Check your understanding ▸
a. List the names of all the dogs mentioned in the article below about a student and her service dog in training.
b. Using the article about a student and her service dog in training, give short answers to these questions:
(i) What two breeds is Chipotle a mix of?
(ii) Where is 4 Paws for Ability located?
(iii) In what year did the Geary family start training service dogs?

START Given text

Geary and her service dog in training, Chipotle, can be seen strolling through the halls of MHS on their way to class. (PHOTO BY GRIMMER)

As Mariemont High School students flood into school each morning with backpacks and lunch bags in tow, Junior Catherine Geary has her hands full with something unexpected: a service dog in training.  

Her current dog, Chipotle, is a 9-month-old half Newfoundland-half Golden Retriever from 4 Paws for Ability, a nonprofit located in Xenia, Ohio that provides service dogs to disabled children and veterans in need.

Service dog training is not foreign to the Geary family, having trained two dogs, Tiago and Sundance, before.  

“My family started training service dogs when my sister Lizzy was a junior in 2014.  Lizzy is really interested in animal behavior, and she thought this program would really help her develop her skills with animals and develop her resumé for getting into Animal Science programs at university,” says Geary.  “My family agreed to help her raise the dogs, and we all fell in love with the program.”

END Given text
START Dataset section

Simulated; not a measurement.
{"formula": "Cd4Te3S", "space_group": "Pmm2", "property": "point defect", "of": {"defect": "interstitial Te"}, "method": {"name": "r²SCAN+rVV10 supercell at one k-point, searched from several starting structures in PBEsol, corrected for its size, and set against HSE06's band edges", "program": "VASP 6.6.1, with our DFT code for the band edges and the permittivity, and pydefect 0.10.1 for the correction", "known_error": "This sort of defect wasn't checked systematically, but donors' levels deeper than 0.1 eV were 0.4 eV from measured ones on average, and anion vacancies' 0.6 eV; formation energies were 0.5 eV off for Schottky and Frenkel pairs, nearly all in halides, and a like calculation of neutral oxygen vacancies was 0.8 eV off."}, "notes": ["Charges from +4 to −2 were calculated, in a supercell of 48 atoms whose images lie 11.0 Å apart. There, at one mean-value k-point, away from Γ, VASP relaxed 32 defect structures with PBEsol, and then, with r²SCAN+rVV10, the best at each charge that the defect held. A relaxation stops, often at its first step in the second functional, once it is predicted to gain under 4 meV more in the first or 8 meV in the second, and that gain is counted. One that runs out of steps may have up to 50 meV left. The size correction (after Kumagai and Oba) uses a static permittivity of 10.3 to 10.6 by axis.", "The remaining notes are on the crystal's structure and ground state.", "Without spin–orbit coupling, a narrow gap in r²SCAN+rVV10 of a compound of Sb, Te, Hg or Tl can be too wide as well as too narrow.", "With spin–orbit coupling a gap in r²SCAN+rVV10 is usually too narrow, so it needn't be nearer the real one than the gap without."], "caution": "Some of these results are doubtful; see the notes after them.", "structure": {"cell": {"a": 4.493, "b": 9.017, "c": 6.305}, "sites": [["Cd", "1a", 0, 0, 0], ["Cd", "1b", 0, 0.5, 0.0561], ["Cd", "2h", 0.5, 0.2697, 0.4989], ["Te", "1c", 0.5, 0, 0.2673], ["Te", "2g", 0, 0.2628, 0.7653], ["S", "1d", 0.5, 0.5, 0.2623]], "relaxed_in": "r²SCAN+rVV10", "starting_structure": "a calculated one, made by putting other elements into a structure from the Materials Project or the Crystallography Open Database and relaxing it with the learned potential PET-OMat"}, "values": {"host_band_gap_eV": 1.35, "stable_charges": [1, 0], "transition_levels": [{"charges": "+1/0", "above_valence_band_eV": 0.25, "below_conduction_band_eV": 1.1}], "formation_energy_with_fermi_level_at_valence_band_top_eV": {"+3": 2.05, "+2": 1.49, "+1": 1.36, "0": 1.61}, "formation_energy_with_fermi_level_in_mid_gap_eV": 1.61, "growth_for_these_energies": {"favours_the_defect": "most", "chemical_potentials_from_elements_at_0_K_eV": {"Te": 0.0}, "in_equilibrium_with": ["the phases into which the crystal would decompose, in its place", "elemental Te"]}, "opposite_growth": {"chemical_potentials_from_elements_at_0_K_eV": {"Te": -1.03}, "in_equilibrium_with": ["the phases into which the crystal would decompose, in its place", "elemental Cd", "solid CdTe from the Materials Project"], "adds_to_formation_energy_eV": 1.03}, "unpaired_electrons": {"+1": 1, "0": 0}, "capture_of_a_carrier": {"charge_before": 1, "captures": "electron", "zero_phonon_line_eV": 1.1, "relaxation_energy_eV": 0.22, "mean_phonon_energy_meV": 18, "huang_rhys_factor": 12.3, "classical_barrier_to_nonradiative_capture_eV": 0.86, "emission_peak_if_radiative_eV": 0.87, "emission_width_at_300_K_eV": 0.26}}, "ground_state": {"method": "r²SCAN+rVV10", "program": "our DFT code", "energy_above_hull_meV_per_atom": 21, "magnetic_order": "none"}, "notes_on_the_results": {"notes": ["Aligned by the mean electrostatic potential, HSE06's valence-band top lies 0.23 eV below r²SCAN+rVV10's, and its conduction-band bottom 0.21 eV above r²SCAN+rVV10's, whose gap is 0.91 eV with the supercell's settings. These values leave out spin–orbit coupling, which narrows the ground state's gap by 0.18 eV. Unless it is said below, a deep level stays put while those edges move, so its depth changes by that edge's shift.", "At a charge of 0, it has 1 S at 2.44 Å and 2 Cd at 2.79 Å, and one S atom has moved 1.4 Å away from it. At a charge of +1, with one unpaired electron and 61% of the atoms' spin on one Te and one S, it has 1 S at 2.38 Å and 2 Cd at 2.88 Å, and one S atom has moved 1.5 Å away from it.", "At a charge of +2 it or the atoms near it can rearrange, but the best such structure that was found misses being stable by 0.13 eV where it comes nearest: it has 3 Te at 2.74 to 3.14 Å and 2 Cd at 3.08 Å, and one Te atom has moved 0.8 Å away from it.", "These energies put the crystal 21 meV per atom above its competing phases of other formulas, which is within the functional's error, so it is taken as level with them, which narrows the chemical potentials' range or fixes them.", "At a charge of +1 the defect can capture an electron from the conduction-band bottom, which frees 1.10 eV. The atoms then move, by 4.9 amu^½ Å in mass-weighted distance, and give 0.22 eV to phonons, so the emission peaks at 0.87 eV. Of that relaxation, 0.07 eV is the correction for the cell's size, mostly for the ions' polarisation beyond it. The motion and its forces are only those within the cell. By the forces that set off that motion, the phonons' mean energy is 18 meV, and so the Huang–Rhys factor is 12. That makes the band 0.15 eV wide at half its height in the cold, and 0.26 eV at 300 K. The two states' parabolas cross 0.86 eV up, which is the classical barrier to capture without light. Any error in HSE06's gap passes into these energies. Stiff modes rule the phonons' mean energy, so the Huang–Rhys factor is a lower bound. In our tests in GaN, this method's emission peaks were 0.15 to 0.9 eV too low.", "With the Fermi level at the valence-band top, the formation energy is 2.71 eV at a charge of +4, 4.21 eV at −1 and 6.23 eV at −2. By these runs those charges are never stable, and in a larger cell the defect may not keep them.", "The size correction reaches 1.8 eV, so the energy at a charge of +3 is less sure. Each charge's spin was chosen at a k-point that splits degenerate levels, and in PBEsol unless another came close there, so a higher one may be the true one. Only its likeliest places were calculated, so a lower one may have been missed. Only the nearest neighbours are listed, so longer bonds may be left out.", "The remaining notes are on the crystal's structure and ground state.", "Another structure of this formula, one from Alexandria in space group Pmn2_1, lies 7 meV per atom below the crystal."]}, "run_times": {"this_property": ["Our DFT code, r²SCAN single point, 2 runs (8 atoms): 12 s (140 k-points) and 21 s (36 k-points) on 4 vCPUs (AMD EPYC).", "Our DFT code, r²SCAN single point with band energies, 4 runs (8 atoms): from 11 s (96 k-points, bands at 4 k-points) to 65 s (96 k-points, bands at 108 k-points) on 4 vCPUs, summing to 2.3 min.", "Our DFT code, HSE06 single point (8 atoms, 72 k-points): 81 s on 16 vCPUs (AMD EPYC).", "Our DFT code, r²SCAN DFPT Γ-point phonons, permittivity and Born charges with their ground state (8 atoms, 96 k-points, 350-point k-mesh for the density and further k-points of its own for the field's response): 9.9 min on 4 vCPUs (Intel Xeon Platinum 8488C).", "pydefect, finite-size charge corrections, 31 runs: 2 to 4 s each on 4 vCPUs (AMD EPYC), summing to 73 s.", "Its runs, timed or not, include those on the perfect crystal, and any on an element, but not those behind its hull of competing phases."]}}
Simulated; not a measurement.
{"formula": "KBiSnI6", "space_group": "P312", "property": "spin–orbit splittings at the band edges", "method": {"name": "r²SCAN with spin–orbit coupling", "program": "dft", "known_error": "In our tests on 11 semiconductors with no atom heavier than tellurium, r²SCAN's split-off energies were typically 5% under the measured ones (in Carrier and Wei, arXiv:cond-mat/0403409), while its gaps are usually too narrow, and its spin splittings have had only one test against measurement (Sakano et al., arXiv:1205.3005)."}, "notes": ["The bands, and so the gap, were made self-consistent with spin–orbit coupling, with no atom moved.", "Coordinates of k are in the reciprocal axes of the conventional cell.", "The remaining notes are on the crystal's structure and ground state.", "Without spin–orbit coupling, the gap in r²SCAN+rVV10 of a compound of Pb, Bi or Po can be far wider than the real one, as it is in PbTe and Bi₂Te₃.", "With spin–orbit coupling a gap in r²SCAN+rVV10 is usually too narrow, so it needn't be nearer the real one than the gap without."], "structure": {"cell": {"a": 7.944, "c": 7.432}, "sites": [["K", "1a", 0, 0, 0], ["Bi", "1d", "1/3", "2/3", 0.5], ["Sn", "1f", "2/3", "1/3", 0.5], ["I", "6l", 0.0076, 0.368, 0.2535]], "relaxed_in": "r²SCAN+rVV10", "starting_structure": "a calculated one from the Alexandria database"}, "values": {"r²SCAN_gap_without_the_coupling_eV": 2.29, "r²SCAN_gap_with_the_coupling_eV": 1.32, "valence_top_at": "near k = (0.08, 0.04, 0.5)", "conduction_bottom_at": "near k = (0, 0, 0.46)", "valence_spin_splitting_meV": 68, "valence_spin_splitting_coefficient_α_eV_Å": 0.37, "conduction_spin_splitting_meV": 35, "conduction_spin_splitting_coefficient_α_eV_Å": 0.51}, "ground_state": {"method": "r²SCAN+rVV10", "program": "dft", "energy_above_hull_meV_per_atom": 32, "magnetic_order": "none"}, "notes_on_the_results": {"notes": ["Without the coupling, the conduction edge at A has three levels within 154 meV. With it, the second pair of levels there lies 1.31 eV higher than the first, and the third 1.49 eV higher. The closest fit to one threefold level has a split-off energy of 1.40 eV. That doesn't count as a value, since without the coupling another level lies 1.13 eV higher, and the coupling here may be strong enough to mingle the two.", "Without the coupling, the valence edge isn't a threefold level that lies clear of the other bands, so it gets no split-off energy.", "Spins at the valence edge: the band's two branches lie 68 meV apart. The edge lies 0.101 Å⁻¹ from A, where time reversal makes them meet, and 20 meV higher than the band there. Near A they part by 2αk, with a linear coefficient α of 0.37 eV Å across [0 0 1] and 0.16 along it. The spins point towards the point or away from it, in a radial pattern. Their component along any one axis makes up at most 46% of their squared length, with each direction of k weighted by its splitting squared. Rashba's pattern makes up 0% of the spins' squared length, with the same weights.", "Spins at the conduction edge: the band's two branches lie 35 meV apart. The edge lies 0.035 Å⁻¹ from A, where time reversal makes them meet, and 11 meV lower than the band there. Near A they part by 2αk, with a linear coefficient α of 0.51 eV Å along [0 0 1] and 0.21 across it. The spins point towards the point or away from it, in a radial pattern. Their component along any one axis makes up at most 65% of their squared length, with each direction of k weighted by its splitting squared. Rashba's pattern makes up 0% of the spins' squared length, with the same weights."]}, "run_times": {"this_property": ["r²SCAN single point, 2 runs (9 atoms): 13 s (3×3×3 k-mesh) and 28 s (5×5×5 k-mesh) on 4 vCPUs (Intel Xeon).", "r²SCAN single point with band energies, 2 runs (9 atoms, 3×3×3 k-mesh): 18 s (bands at 9 k-points) and 41 s (bands at 40 k-points) on 4 vCPUs (Intel Xeon).", "r²SCAN+SOC single point with band energies (9 atoms, 3×3×3 k-mesh, with a search for the band edges over many further k-points): 26 s on 16 vCPUs (AMD EPYC).", "Together these used 14 vCPU-minutes."]}}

END Dataset section

Solutions per task ▸
a.
- Chipotle
- Tiago
- Sundance

b.
(i) Newfoundland and Golden Retriever
(ii) Xenia, Ohio
(iii) 2014